REQUIREMENT
According to the blog post on secular parenting, at which college is Phil Zuckerman a professor of sociology and secular studies?

EXCERPTED TEXT
====

Tuesday, January 20, 2015

Secular Parenting...In The News & I'm Loving It

secular parenting
Phil Zuckerman's Op Ed Piece in the LA Times called How Secular Family Values Stack Up, posted on January 16th, 2015 was one of those pieces in the news that didn't surprise ME, and that most religious parents will completely ignore.

Phil Zuckerman is a professor of sociology and secular studies at Pitzer College in Claremont California. I can only assume I would love one of his classes because his motto is one that is so similar to my own motto which is: Question Everything. Dr. Zuckerman's motto is Theory without data is myth: data without theory is madness. I checked out the good doctor's recent publications and I'm impressed. And I'll be going to Amazon in the near future for some good reads.


The piece called How Secular Family Values Stack Up is being talked up all over the internet. I haven't seen any Christian rebuttals and I plan on keeping it that way at this point. I'm going to leave it to you to read the article yourself (and I hope you do), but I have one paragraph that I, frankly, love and want to share:

The number of American children raised without religion has grown significantly since the 1950s, when fewer than 4% of Americans reported growing up in a nonreligious household, according to several recent national studies. That figure entered the double digits when a 2012 study showed that 11% of people born after 1970 said they had been raised in secular homes. This may help explain why 23% of adults in the U.S. claim to have no religion, and more than 30% of Americans between the ages of 18 and 29 say the same.

====

GIVEN MATERIAL
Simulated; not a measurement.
{"formula": "Ca2Au5Ga3", "space_group": "Cmc2_1", "property": "Bader charges", "method": {"name": "r²SCAN, with Bader's analysis of the density", "program": "our DFT code", "known_error": "In our tests on over 100 crystals, our DFT code's and VASP's mean charges of an element differed by 0.01 e in the median, and by about 0.3 e at most, in perchlorates, where our DFT code's match a calculation with all the electrons."}, "notes": ["Sites are numbered by element in the order of the structure's list, and are given only where an element's atoms differ by 0.05 e or more.", "A Bader charge is not an oxidation state: in a salt it's usually smaller, and in an alloy it also counts how the atoms share the space.", "Our own script averages the atoms' charges, and gives any maximum of the density on a bond between two like atoms of a non-metal or metalloid to those atoms.", "Electrons between the atoms, as in an electride, count as an atom's unless the density has a maximum there.", "The values leave out spin–orbit coupling."], "structure": {"cell": {"a": 4.529, "b": 24.383, "c": 7.151}, "sites": [["Ca", "4a", 0, 0.0207, 0], ["Ca", "4a", 0, 0.3228, 0.0514], ["Au", "4a", 0, 0.1023, 0.6975], ["Au", "4a", 0, 0.2084, 0.8612], ["Au", "4a", 0, 0.2101, 0.2779], ["Au", "4a", 0, 0.3803, 0.4697], ["Au", "4a", 0, 0.4468, 0.8029], ["Ga", "4a", 0, 0.1063, 0.3248], ["Ga", "4a", 0, 0.2767, 0.5711], ["Ga", "4a", 0, 0.4506, 0.1837]], "relaxed_in": "r²SCAN", "starting_structure": "a calculated one from the Alexandria database"}, "values": {"mean_charges_e": {"Ca": 1.43, "Au": -0.82, "Ga": 0.4}, "charges_of_unlike_sites_e": {"Au1": -0.91, "Au2": -0.62, "Au3": -0.87, "Au4": -0.55, "Au5": -1.13, "Ga1": 0.35, "Ga2": 0.57, "Ga3": 0.29}, "mean_basin_volumes_Å3": {"Ca": 13.2, "Au": 24.7, "Ga": 15.8}}, "ground_state": {"method": "r²SCAN", "program": "our DFT code", "energy_above_hull_meV_per_atom": 45, "magnetic_order": "none"}, "run_times": {"this_property": ["Our DFT code, r²SCAN single point with Bader charges (20 atoms, 288 k-points): 51 s on 16 vCPUs (Intel Xeon)."]}}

====

REPLY TO THE EXERCISE
Pitzer College in Claremont, California.